Originally posted at https://tech.labs.oliverwyman.com/blog/2016/12/13/cross-grading-for-fun-and-profit/

First thing you’re probably wondering: What’s cross-grading? Well, it’s a bit like upgrading, except more sidewise than definitely upwards. It involves the changing of the architecture of a system, most typically from 32-bit to 64-bit, and most typically from x86 to x86-64 (although similar options are apparently doable for other architecture families, including ARM, MIPS and PowerPC). This is particularly doable on Debian given the current existence of Multiarch (which long-time readers will have seen me talk about 4 years ago).

Couple of warnings up front: basically, don’t do this, it’s a bad idea. The only situation where you should do this is when your server is not config managed, when you’ve got some specific issue with 32-bit (like the Handbrake problem my home server had), and when on the pets vs. cattle scale it’s a much beloved cat that everyone thinks is awesome. The server (at least the OS install) in question is on it’s 3rd set of core hardware (over a period of about 12 years), hence why it was running a 32-bit OS to begin with. Oh also, you should have a working knowledge of apt and dpkg, because you will break stuff along the way, because we’re doing pretty haphazard stuff to a running server.
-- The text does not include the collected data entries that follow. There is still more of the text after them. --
Simulation summary

1. B20 cobalt monosilicide, -1% (001) biaxial strain: PET-OMat-S (machine-learned potential) ΔE vs. the undeformed cell 2.728 meV atom⁻¹, average in-plane stress (σ_xx + σ_yy)/2 (tensile > 0) -4.088 GPa
2. phoenicochroite (CrPb2O5), +0.8% uniaxial deformation along [100]: LDA ΔE vs. the undeformed cell 0.239 meV atom⁻¹, σ_uniaxial (tensile > 0) 0.625 GPa
3. monoclinic ordered Ga0.75Al0.25P0.5As0.5 (Cm), +1.5% uniaxial deformation along [001]: GGA-PBE ΔE vs. the undeformed cell 1.785 meV atom⁻¹, σ_uniaxial (tensile > 0) 1.718 GPa
4. hexagonal ordered In0.5Ga0.5S (P-6m2), +1.5% (0001) biaxial strain: PET-OMat-S+D3(BJ) (machine-learned potential) ΔE vs. the undeformed cell 3.371 meV atom⁻¹, average in-plane stress (σ_xx + σ_yy)/2 (tensile > 0) 1.533 GPa
5. tetragonal ordered CuIn0.5Ga0.5Se2 (I-42m), +0.75% uniaxial deformation along [001]: AM05 ΔE vs. the undeformed cell 0.151 meV atom⁻¹, σ_uniaxial (tensile > 0) 0.282 GPa
6. monoclinic ordered In0.5Ga0.5N (Cm), +1.6% uniaxial deformation along [100]: GGA-PBE ΔE vs. the undeformed cell 2.027 meV atom⁻¹, σ_uniaxial (tensile > 0) 3.013 GPa
7. trigonal Sn5SiGe6 (P31m), shear strain of +1.5% between the [1-100] and [11-20] directions: r²SCAN ΔE vs. the undeformed cell 0.653 meV atom⁻¹, shear stress τ 0.565 GPa
8. ThTi2O6 (C2/c), +0.5% uniaxial strain along [010]: r²SCAN ΔE vs. the undeformed cell 0.168 meV atom⁻¹, σ_uniaxial (tensile > 0) 0.889 GPa
9. orthorhombic PtPdSi2 (Pmn21), +2.4% uniaxial deformation along [100]: SevenNet-0 (machine-learned potential) ΔE vs. the undeformed cell 0.991 meV atom⁻¹, σ_uniaxial (tensile > 0) 0.878 GPa
10. trigonal Pb2GeSe3 (P-3m1), shear strain of +2.4% between the [0001] and [1-100] directions: GGA-PBE ΔE vs. the undeformed cell 2.185 meV atom⁻¹, shear stress τ 1.054 GPa
11. In6As5Sb (Pm), +4.5% shear strain between [010] and [100]: GGA-PBE ΔE vs. the undeformed cell 4.896 meV atom⁻¹, shear stress τ 1.150 GPa
12. GeSi5N8 (I-4), +2% biaxial strain in the (110) plane, other dimensions held: GGA-PBEsol ΔE vs. the undeformed cell 14.21 meV atom⁻¹, average in-plane stress (σ_xx + σ_yy)/2 (tensile > 0) 11.31 GPa
13. orthorhombic Ag5In3Sb4 (Pmm2), shear strain of +1.8% between the [001] and [010] directions: GGA-PBEsol ΔE vs. the undeformed cell 0.385 meV atom⁻¹, shear stress τ 0.294 GPa
14. monoclinic Co3Ni2Si10 (C2/m), uniaxial strain ∥ [100]: -3%, transverse dimensions constant: GFN1-xTB (tight binding) ΔE vs. the undeformed cell 8.472 meV atom⁻¹, σ_uniaxial (tensile > 0) -6.888 GPa
15. rocksalt barium monotelluride (Fm-3m), +2.4% uniaxial deformation along [001]: MACE-MPA-0 (machine-learned potential) ΔE vs. the undeformed cell 5.086 meV atom⁻¹, σ_uniaxial (tensile > 0) 1.462 GPa
16. orthorhombic ordered TaW0.5Mo0.5C2 (Amm2), -3% (010) biaxial strain: r²SCAN (remark: doubtful) ΔE vs. the undeformed cell 48.99 meV atom⁻¹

For this reason, it is seriously non-advised if you don’t have physical access to the box. I managed it without having to use the attached keyboard, but you may not be so lucky. I broke PAM at one point, so keeping a spare logged in root user in another terminal is advised just in case you do a similar thing.
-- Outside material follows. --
{"formula": "Ta2CoRu5", "sg": "I4/mmm", "xc": "DFT (LDA)", "density of states within about 0.2 eV of the Fermi level [states/eV per atom]": 1.062}
{"formula": "K3NaMoWO8", "sg": "P3m1", "case": "+1% uniaxial strain along [11-20]", "xc": "MACE-MPA-0 (machine-learned potential)", "remark": "doubtful: the cells may differ in a second way, such as a distortion that only some of them made, so their differences needn't come from the stated change", "volume [Å³/atom]": 19}
{"formula": "Ta2CrRu", "sg": "Fm-3m", "xc": "GAM", "remark": "without LO-TO splitting", "highest zone-center phonon [cm-1]": 283}
{"formula": "GaAlB2N4", "sg": "Cm", "xc": "DFT-PBEsol", "longitudinal speed of sound in a polycrystal [km/s]": 10.44, "transverse speed of sound in a polycrystal [km/s]": 6.096, "elastic Debye temperature [K]": 995.2}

To begin with, just follow the guide at the Debian Wiki, specifically the “Add the new architecture”, “Install a kernel capable to run the new architecture with the old architecture in userspace” and “Crossgrade dpkg, tar and apt” steps. It now advises doing fun things with dpkg –get-selections which I figured would result in a bunch of problems. Particularly when you’re running a hardcore-mode Apt-Pinning setup (stable, testing, unstable, and experimental). So instead I used python-apt to write myself a little helper script. The script does the following: go through all your installed packages, skipping “Architecture:all” ones, and install the amd64 versions if you’ve got an i386 one installed already. If there isn’t a candidate version the same as the i386 version (because it’s an out-of-date package), do the minimum upgrade to the i386 package, then install the same version for amd64 (as things get very unhappy if you try and install a different version for the two architectures). If as a result the i386 one gets marked as “Deinstall”, remove it.
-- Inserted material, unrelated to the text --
Simulation summary

1. a shorted capacitor of wurtzite Ga0.67Sc0.33N (0001) between N-ended TiN(111) electrodes, 8 cation planes thick, ordered alloy with zigzag chains of the rarer cation, rock-salt TiN strained to fit the film, abrupt single-domain model, at the interface that the polarization points away from: r2SCAN+rVV10 (remark: not checked against measurements) N(film)–N(electrode) contacts per unit interface area 7.0 per nm², closest-contact distance d_min from film-side N to electrode-side N 1.43 Å, mean interfacial contact distance d(N–N) between film and electrode 1.43 Å, area-normalised count of contacts from film scandium to electrode nitrogen 3.5 per nm², minimum d(Sc–N) across the interface (film Sc, electrode N) 2.16 Å, average Sc(film)–N(electrode) contact distance 2.16 Å
2. shorted AlN thin-film capacitor (wurtzite structure, (0001) orientation) with MoN(0001) electrodes terminated by nitrogen, 8 cation planes thick, NiAs-type MoN strained to fit the film, abrupt single-domain model, at the interface that the polarization points away from: r2SCAN+rVV10 (remark: not checked against measurements; an electrode reconstructed) N(film)–N(electrode) contacts per unit interface area 10.3 per nm², closest-contact distance d_min from film-side N to electrode-side N 1.43 Å, mean interfacial contact distance d(N–N) between film and electrode 1.43 Å, area-normalised count of contacts from film aluminum to electrode nitrogen 5.1 per nm², minimum d(Al–N) across the interface (film Al, electrode N) 1.94 Å, average Al(film)–N(electrode) contact distance 1.94 Å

For when you do break stuff, “apt-get install” will probably not work as the dependencies are so horribly broken half way through you get errors like “E: Unable to correct dependencies”. However, there is always “apt-get download” which will get you a specific package which can then be installed with “dpkg -i”, which will often fail as you’ll need to manually download a few others. This is a slow and laborious process (hence writing the helper script), but very useful when you break screen, PAM, or other such vital items. The script is idempotent, so re-run it as necessary until it gets as far as it can.

As the ordering of the package installs is generally wrong, running “dpkg –configure -a –abort-after=500” a few times afterwards (the last argument so it actually tries everything that works rather than giving up after the first 50 errors) seems to sort out most of the install issues.

After all that, you’ll probably still have to hand resolve a few package issues (my count was about ~70, but this is an old install), but it’s down to a manageable level, and apt-get or aptitude’s resolvers can cope at those sorts of counts. You may still run into known Multiarch bugs, but these days it’s been around a while and they’re relatively rare, and generally can be worked around (that one by fiddling with /var/lib/dpkg/info/{python-pil:i386.prerm,python-pil:amd64.postinst}). Total elapsed time is probably less than a day or two. I would also advise you don’t do as I did, and backup the system before you start this, as the odds of doing something catastrophic are non-trivial.